§ **TASK PROMPT**:
What is the number of lines in the data that include the string "doubtful"? Give it by itself.

§ **PROVIDED INFORMATION**:
[Start of Attachment]

Relaxed structures: PtSnTe

Films of PtSnTe with (100) faces were cut to different thicknesses. Each has the bulk's composition, and bare surfaces. The in-plane lattice was held at the bulk's, and all atoms relaxed.

The (100) surface of PtSnTe (Pca21), 6.5 Å film, relaxed in r2SCAN:
12
Lattice="6.5666 0 0 0 6.5289 0 0 0 17.9376" pbc="T T F"
Te 2.544 2.369 6.49
Sn 5.913 1.023 7.03
Pt 1.645 0.05 7.485
Pt 4.83 3.214 7.66
Te 4.025 5.67 7.796
Sn 0.744 4.108 7.936
Sn 0.744 0.844 10.002
Te 4.025 2.405 10.141
Pt 4.83 6.479 10.278
Pt 1.645 3.315 10.453
Sn 5.913 4.287 10.908
Te 2.544 5.634 11.448

The (100) surface of PtSnTe (Pca21), 6.5 Å film, relaxed in PBEsol:
12
Lattice="6.5103 0 0 0 6.4797 0 0 0 17.9376" pbc="T T F"
Te 2.521 2.348 6.511
Sn 5.866 1.02 6.987
Pt 1.639 0.048 7.487
Pt 4.774 3.187 7.675
Te 3.998 5.627 7.827
Sn 0.733 4.081 7.97
Sn 0.733 0.841 9.967
Te 3.998 2.387 10.11
Pt 4.774 6.427 10.262
Pt 1.639 3.288 10.451
Sn 5.866 4.26 10.951
Te 2.521 5.587 11.426

The (100) surface of PtSnTe (Pca21), 9.7 Å film, relaxed in r2SCAN:
18
Lattice="6.5666 0 0 0 6.5289 0 0 0 21.1843" pbc="T T F"
Te 2.584 2.389 6.48
Sn 6.043 1.046 6.783
Pt 1.741 0.032 7.521
Pt 4.93 3.214 7.535
Te 4.178 5.702 7.89
Sn 0.843 4.085 8.085
Sn 0.74 0.882 9.84
Te 4.087 2.419 9.884
Pt 1.632 3.252 10.594
Pt 4.935 6.516 10.59
Sn 5.826 4.146 11.344
Te 2.479 5.684 11.3
Sn 5.723 0.821 13.099
Te 2.388 2.437 13.295
Pt 1.637 6.478 13.649
Pt 4.826 3.296 13.664
Sn 0.524 4.31 14.401
Te 3.983 5.653 14.705

The (100) surface of PtSnTe (Pca21), 9.7 Å film, relaxed in PBEsol:
18
Lattice="6.5103 0 0 0 6.4797 0 0 0 21.1843" pbc="T T F"
Te 2.622 2.35 6.515
Sn 6.065 1.048 6.789
Pt 1.798 0.019 7.545
Pt 4.932 3.196 7.559
Te 4.212 5.664 7.941
Sn 0.89 4.053 8.122
Sn 0.731 0.886 9.827
Te 4.052 2.406 9.88
Pt 1.639 3.224 10.626
Pt 4.872 6.464 10.558
Te 2.459 5.646 11.304
Sn 5.779 4.126 11.358
Sn 5.62 0.813 13.062
Te 2.299 2.424 13.243
Pt 4.712 3.259 13.639
Pt 1.578 6.436 13.626
Sn 0.445 4.287 14.395
Te 3.888 5.59 14.669

The (100) surface of PtSnTe (Pca21), 13.0 Å film, relaxed in r2SCAN:
24
Lattice="6.5666 0 0 0 6.5289 0 0 0 24.4311" pbc="T T F"
Te 2.539 2.429 6.433
Sn 6.013 1.079 6.743
Pt 1.707 0.059 7.509
Pt 4.895 3.252 7.481
Te 4.155 5.733 7.92
Sn 0.803 4.101 8.092
Sn 0.684 0.864 9.817
Te 4.035 2.418 9.816
Pt 1.565 3.24 10.576
Pt 4.881 6.48 10.591
Sn 5.725 4.065 11.41
Te 2.398 5.679 11.359
Sn 5.725 0.801 13.021
Te 2.398 2.414 13.073
Pt 4.881 3.216 13.841
Pt 1.565 6.505 13.855
Sn 0.684 4.128 14.614
Te 4.035 5.682 14.615
Sn 0.803 0.836 16.339
Te 4.155 2.468 16.511
Pt 1.707 3.324 16.922
Pt 4.895 6.516 16.95
Sn 6.013 4.343 17.688
Te 2.539 5.693 17.998

The (100) surface of PtSnTe (Pca21), 13.0 Å film, relaxed in PBEsol:
24
Lattice="6.5103 0 0 0 6.4797 0 0 0 24.4311" pbc="T T F"
Te 2.536 2.387 6.481
Sn 5.99 1.07 6.773
Pt 1.726 0.044 7.536
Pt 4.856 3.231 7.512
Te 4.14 5.687 7.981
Sn 0.805 4.068 8.129
Sn 0.655 0.873 9.816
Te 3.977 2.4 9.832
Pt 1.55 3.223 10.605
Pt 4.804 6.431 10.585
Sn 5.661 4.044 11.434
Te 2.36 5.643 11.37
Sn 5.661 0.805 12.997
Te 2.36 2.403 13.061
Pt 4.804 3.192 13.846
Pt 1.55 6.463 13.826
Sn 0.655 4.113 14.616
Te 3.977 5.64 14.599
Sn 0.805 0.828 16.303
Te 4.14 2.447 16.45
Pt 1.726 3.284 16.895
Pt 4.856 6.47 16.919
Sn 5.99 4.31 17.658
Te 2.536 5.627 17.951
Relaxed structures: GaAs0.375Sb0.625/In0.0625Ga0.9375As0.4375Sb0.5625 on GaSb(001)

Each layer is strained to the substrate's lattice, and an alloy is one quasirandom cell.

A superlattice of the two layers (As22Ga46In2Sb26), relaxed in r2SCAN:
96
Lattice="8.6394 0 0 0 8.6394 0 0 0 34.642" pbc="T T T"
Ga 4.243 0.004 0.741
Ga 4.216 4.324 0.72
Ga 0.128 4.433 0.797
Ga 0.109 8.539 0.817
As 2.197 4.335 2.194
Sb 6.465 4.353 2.166
As 2.2 8.637 2.19
Sb 6.468 8.614 2.201
Ga 2.259 6.487 3.539
Ga 2.178 2.164 3.557
Ga 6.482 2.171 3.667
Ga 6.36 6.475 3.698
As 0.024 2.165 4.961
As 4.309 2.166 4.959
Sb 0.021 6.481 5.03
As 4.279 6.481 5.02
Ga 4.304 0.021 6.322
Ga 4.302 4.306 6.325
Ga 0.011 0.133 6.415
Ga 0.012 4.193 6.417
Sb 2.188 0.046 7.9
Sb 6.447 0.042 7.905
Sb 2.188 4.279 7.899
Sb 6.447 4.283 7.905
Ga 2.164 6.479 9.352
Ga 6.477 6.482 9.404
Ga 2.268 2.165 9.468
Ga 6.353 2.162 9.511
Sb 0.025 2.163 10.908
As 4.276 2.162 10.92
Sb 0.034 6.477 10.917
Sb 4.288 6.477 10.914
Ga 4.214 0.112 12.345
Ga 0.113 0.012 12.435
Ga 4.225 4.206 12.355
Ga 0.104 4.307 12.449
As 2.194 0.032 13.819
Sb 6.453 0.046 13.8
As 2.196 4.281 13.814
Sb 6.453 4.271 13.843
Ga 2.251 6.472 15.103
Ga 2.177 2.161 15.232
Ga 6.35 6.5 15.24
Ga 6.476 2.133 15.411
Sb 0.012 6.476 16.579
As 4.271 6.486 16.578
As 0.055 2.135 16.66
As 4.272 2.146 16.664
Ga 4.299 4.354 17.927
Ga 0.006 4.228 18.02
Ga 4.218 8.596 17.979
Ga 0.11 0.055 18.067
As 2.191 8.542 19.433
Sb 6.454 0.004 19.458
Sb 6.444 4.313 19.51
Sb 2.182 4.398 19.483
In 2.268 2.038 20.96
Ga 6.356 2.127 21.014
Ga 6.473 6.513 21.029
Ga 2.172 6.585 20.983
As 0.008 6.544 22.366
As 4.317 6.523 22.368
As 4.396 2.111 22.496
Sb 8.558 2.135 22.476
Ga 4.33 4.345 23.677
Ga 8.638 4.474 23.757
Ga 4.343 8.602 23.834
Ga 8.628 8.525 23.905
Sb 2.19 4.347 25.215
Sb 6.456 4.363 25.247
As 2.191 8.596 25.202
As 6.457 8.585 25.222
Ga 2.169 2.042 26.587
Ga 6.477 2.024 26.607
Ga 2.262 6.58 26.682
Ga 6.368 6.604 26.701
Sb 0.013 2.09 28.14
Sb 4.313 2.115 28.139
As 4.32 6.549 28.106
Sb 8.629 6.53 28.111
Ga 4.342 4.463 29.474
Ga 8.606 4.332 29.571
Ga 4.259 8.516 29.63
Ga 0.078 8.602 29.737
Sb 2.186 4.445 30.983
As 2.2 8.5 31.041
Sb 6.442 4.361 31.123
Sb 6.453 8.612 31.176
In 2.264 2.078 32.449
Ga 6.353 2.174 32.64
Ga 2.18 6.553 32.592
Ga 6.478 6.483 32.749
Sb 8.609 2.16 34.045
As 0.07 6.497 34.016
As 4.268 6.495 34.023
As 4.333 2.156 34.065

Relaxed structures: NiCuAl

In NiCuAl, every Cu atom was replaced by Co or Ag. Each began in the structure of NiCuAl, and the atoms and the lattice relaxed within its symmetry.

NiCuAl (Cmcm), relaxed in PBEsol (our DFT code):
{"group": "Cmcm", "cell": {"a": 3.134, "b": 11.699, "c": 3.805}, "sites": [["Al", "4c", 0, 0.4127, 0.75], ["Cu", "4c", 0, 0.2525, 0.25], ["Ni", "4c", 0, 0.0774, 0.75]]}

NiCuAl (Cmcm), relaxed in optB88-vdW (VASP):
{"group": "Cmcm", "cell": {"a": 3.172, "b": 11.848, "c": 3.846}, "sites": [["Al", "4c", 0, 0.413, 0.75], ["Cu", "4c", 0, 0.2525, 0.25], ["Ni", "4c", 0, 0.0765, 0.75]]}

NiCuAl (Cmcm), relaxed in AM05 (SIESTA):
{"group": "Cmcm", "cell": {"a": 3.12, "b": 11.73, "c": 3.813}, "sites": [["Al", "4c", 0, 0.4129, 0.75], ["Cu", "4c", 0, 0.2527, 0.25], ["Ni", "4c", 0, 0.0775, 0.75]]}

NiCoAl (Cmcm), spin-polarized, relaxed in r2SCAN (our DFT code):
{"group": "Cmcm", "cell": {"a": 2.956, "b": 11.972, "c": 3.894}, "sites": [["Al", "4c", 0, 0.415, 0.75], ["Co", "4c", 0, 0.2495, 0.25], ["Ni", "4c", 0, 0.0805, 0.75]]}

NiCoAl (Cmcm), spin-polarized, relaxed in HSE06 (our DFT code) (doubtful):
{"group": "Cmcm", "cell": {"a": 3.011, "b": 11.983, "c": 3.906}, "sites": [["Al", "4c", 0, 0.4155, 0.75], ["Co", "4c", 0, 0.2492, 0.25], ["Ni", "4c", 0, 0.0783, 0.75]]}

NiAgAl (Cmcm), relaxed in optB88-vdW (VASP) (doubtful: it relaxed to a cell whose proportions differ from the given one's by over 8%):
{"group": "Cmcm", "cell": {"a": 2.822, "b": 15.629, "c": 4.008}, "sites": [["Ag", "4c", 0, 0.2983, 0.25], ["Al", "4c", 0, 0.4226, 0.75], ["Ni", "4c", 0, 0.0538, 0.75]]}

NiAgAl (Cmcm), relaxed in r2SCAN (our DFT code) (doubtful: it relaxed to a cell whose proportions differ from the given one's by over 8%):
{"group": "Cmcm", "cell": {"a": 2.796, "b": 15.366, "c": 4.015}, "sites": [["Ag", "4c", 0, 0.2972, 0.25], ["Al", "4c", 0, 0.4233, 0.75], ["Ni", "4c", 0, 0.0545, 0.75]]}

NiAgAl (Cmcm), relaxed in HSE06 (our DFT code) (doubtful: it relaxed to a cell whose proportions differ from the given one's by over 8%):
{"group": "Cmcm", "cell": {"a": 2.833, "b": 15.202, "c": 4.039}, "sites": [["Ag", "4c", 0, 0.2959, 0.25], ["Al", "4c", 0, 0.4257, 0.75], ["Ni", "4c", 0, 0.0555, 0.75]]}

NiAgAl (Cmcm), relaxed in AM05 (SIESTA):
{"group": "Cmcm", "cell": {"a": 2.82, "b": 14.068, "c": 4.169}, "sites": [["Ag", "4c", 0, 0.2864, 0.25], ["Al", "4c", 0, 0.4121, 0.75], ["Ni", "4c", 0, 0.0547, 0.75]]}

NiAgAl (Cmcm), held on the lattice of NiCuAl, relaxed in PBEsol (our DFT code):
{"group": "Cmcm", "cell": {"a": 3.133, "b": 11.702, "c": 3.806}, "sites": [["Ag", "4c", 0, 0.2493, 0.25], ["Al", "4c", 0, 0.4217, 0.75], ["Ni", "4c", 0, 0.0715, 0.75]]}

NiAgAl (Cmcm), held on the lattice of NiCuAl, relaxed in r2SCAN (our DFT code):
{"group": "Cmcm", "cell": {"a": 3.066, "b": 11.838, "c": 3.86}, "sites": [["Ag", "4c", 0, 0.2486, 0.25], ["Al", "4c", 0, 0.4232, 0.75], ["Ni", "4c", 0, 0.0718, 0.75]]}

NiAgAl (Cmcm), held on the lattice of NiCuAl, relaxed in HSE06 (our DFT code):
{"group": "Cmcm", "cell": {"a": 3.078, "b": 11.925, "c": 3.872}, "sites": [["Ag", "4c", 0, 0.2461, 0.25], ["Al", "4c", 0, 0.4242, 0.75], ["Ni", "4c", 0, 0.0718, 0.75]]}
Relaxed crystal structures

Ti4ON (Fdd2), relaxed in r2SCAN:
{"group": "Fdd2", "cell": {"a": 9.571, "b": 10.231, "c": 5.964}, "sites": [["Ti", "16b", 0.1183, 0.0866, 0], ["Ti", "16b", 0.1189, 0.0868, 0.4951], ["O", "8a", 0, 0, 0.748], ["N", "8a", 0, 0, 0.2465]]}

Ti3ON (Pm), relaxed in r2SCAN:
{"group": "Pm", "cell": {"a": 4.867, "b": 2.914, "c": 4.622, "beta": 116.58}, "sites": [["Ti", "1a", 0, 0, 0], ["Ti", "1b", 0.2942, 0.5, 0.6478], ["Ti", "1b", 0.6473, 0.5, 0.337], ["O", "1a", 0.412, 0, -0.0032], ["N", "1a", -0.0335, 0, 0.4499]]}

Relaxed structures: HfSi

Films of HfSi with (010) faces were cut to different thicknesses. Each has the bulk's composition, and bare surfaces. The in-plane lattice was held at the bulk's, and all atoms relaxed.

The (010) surface of HfSi (Pnma), 5.6 Å film, relaxed in PBEsol (GPAW):
12
Lattice="5.2112 0 0 0 6.8367 0 0 0 16.7598" pbc="T T F"
Si 3.174 0.275 6.39
Si 4.643 3.694 6.39
Hf 0.583 1.202 6.659
Hf 2.023 4.62 6.659
Hf 3.227 2.223 8.38
Si 0.692 3.153 8.38
Hf 4.59 5.642 8.38
Si 1.913 6.572 8.38
Hf 0.583 1.202 10.101
Hf 2.023 4.62 10.101
Si 3.174 0.275 10.37
Si 4.643 3.694 10.37

Relaxed structures: AgCu2AsS4

In AgCu2AsS4, every Cu atom was replaced by Li or Au. Each began in the structure of AgCu2AsS4, and the atoms and the lattice relaxed within its symmetry.

AgCu2AsS4 (I-42m), relaxed in PBEsol:
{"group": "I-42m", "cell": {"a": 5.446, "c": 10.225}, "sites": [["Ag", "2a", 0, 0, 0], ["As", "2b", 0, 0, 0.5], ["Cu", "4d", 0, 0.5, 0.25], ["S", "8i", 0.2316, 0.2316, 0.6349]]}

AgLi2AsS4 (I-42m), relaxed in r2SCAN:
{"group": "I-42m", "cell": {"a": 5.655, "c": 10.426}, "sites": [["Ag", "2a", 0, 0, 0], ["As", "2b", 0, 0, 0.5], ["Li", "4d", 0, 0.5, 0.25], ["S", "8i", 0.2202, 0.2202, 0.6239]]}

AgLi2AsS4 (I-42m), relaxed in PBEsol:
{"group": "I-42m", "cell": {"a": 5.549, "c": 10.536}, "sites": [["Ag", "2a", 0, 0, 0], ["As", "2b", 0, 0, 0.5], ["Li", "4d", 0, 0.5, 0.25], ["S", "8i", 0.225, 0.225, 0.6236]]}

AgAu2AsS4 (I-42m), unstable to distortion according to a learned potential, relaxed in PBEsol:
{"group": "I-42m", "cell": {"a": 5.629, "c": 10.957}, "sites": [["Ag", "2a", 0, 0, 0], ["As", "2b", 0, 0, 0.5], ["Au", "4d", 0, 0.5, 0.25], ["S", "8i", 0.2314, 0.2314, 0.6203]]}

Relaxed structures: PtTl2

In PtTl2, every Tl atom was replaced by Al, In or Pb. Each began in the structure of PtTl2, and the atoms and the lattice relaxed within its symmetry.

PtTl2 (I4/mcm), relaxed in PBE (our DFT code):
{"group": "I4/mcm", "cell": {"a": 7.043, "c": 5.658}, "sites": [["Pt", "4a", 0, 0, 0.25], ["Tl", "8h", 0.1609, 0.3391, 0.5]]}

PtTl2 (I4/mcm), relaxed in LDA (VASP):
{"group": "I4/mcm", "cell": {"a": 6.794, "c": 5.525}, "sites": [["Pt", "4a", 0, 0, 0.25], ["Tl", "8h", 0.1597, 0.3403, 0.5]]}

PtAl2 (I4/mcm), relaxed in PBE (our DFT code):
{"group": "I4/mcm", "cell": {"a": 6.077, "c": 5.343}, "sites": [["Al", "8h", 0.16, 0.34, 0], ["Pt", "4a", 0, 0, 0.25]]}

PtAl2 (I4/mcm), relaxed in LDA (VASP):
{"group": "I4/mcm", "cell": {"a": 5.997, "c": 5.27}, "sites": [["Al", "8h", 0.1606, 0.3394, 0], ["Pt", "4a", 0, 0, 0.25]]}

PtIn2 (I4/mcm), relaxed in PBE (our DFT code):
{"group": "I4/mcm", "cell": {"a": 6.738, "c": 5.59}, "sites": [["In", "8h", 0.1613, 0.3387, 0], ["Pt", "4a", 0, 0, 0.25]]}

PtIn2 (I4/mcm), relaxed in LDA (VASP):
{"group": "I4/mcm", "cell": {"a": 6.563, "c": 5.475}, "sites": [["In", "8h", 0.1605, 0.3395, 0], ["Pt", "4a", 0, 0, 0.25]]}

PtPb2 (I4/mcm), relaxed in PBE (our DFT code):
{"group": "I4/mcm", "cell": {"a": 7.09, "c": 5.859}, "sites": [["Pb", "8h", 0.1613, 0.3387, 0], ["Pt", "4a", 0, 0, 0.25]]}

PtPb2 (I4/mcm), relaxed in LDA (VASP):
{"group": "I4/mcm", "cell": {"a": 6.89, "c": 5.728}, "sites": [["Pb", "8h", 0.1605, 0.3395, 0], ["Pt", "4a", 0, 0, 0.25]]}

PtIn2 (I4/mcm), held on the lattice of PtTl2, relaxed in PBE (our DFT code):
{"group": "I4/mcm", "cell": {"a": 7.044, "c": 5.66}, "sites": [["In", "8h", 0.1654, 0.3346, 0.5], ["Pt", "4a", 0, 0, 0.25]]}

PtIn2 (I4/mcm), held on the lattice of PtTl2, relaxed in LDA (VASP):
{"group": "I4/mcm", "cell": {"a": 6.794, "c": 5.525}, "sites": [["In", "8h", 0.1638, 0.3362, 0.5], ["Pt", "4a", 0, 0, 0.25]]}

PtIn2 (I4/mcm), held on the lattice of PtTl2, relaxed in r2SCAN (our DFT code):
{"group": "I4/mcm", "cell": {"a": 6.943, "c": 5.62}, "sites": [["In", "8h", 0.1658, 0.3342, 0.5], ["Pt", "4a", 0, 0, 0.25]]}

[End of Attachment]

§ **COMPLETED EXERCISE**:
4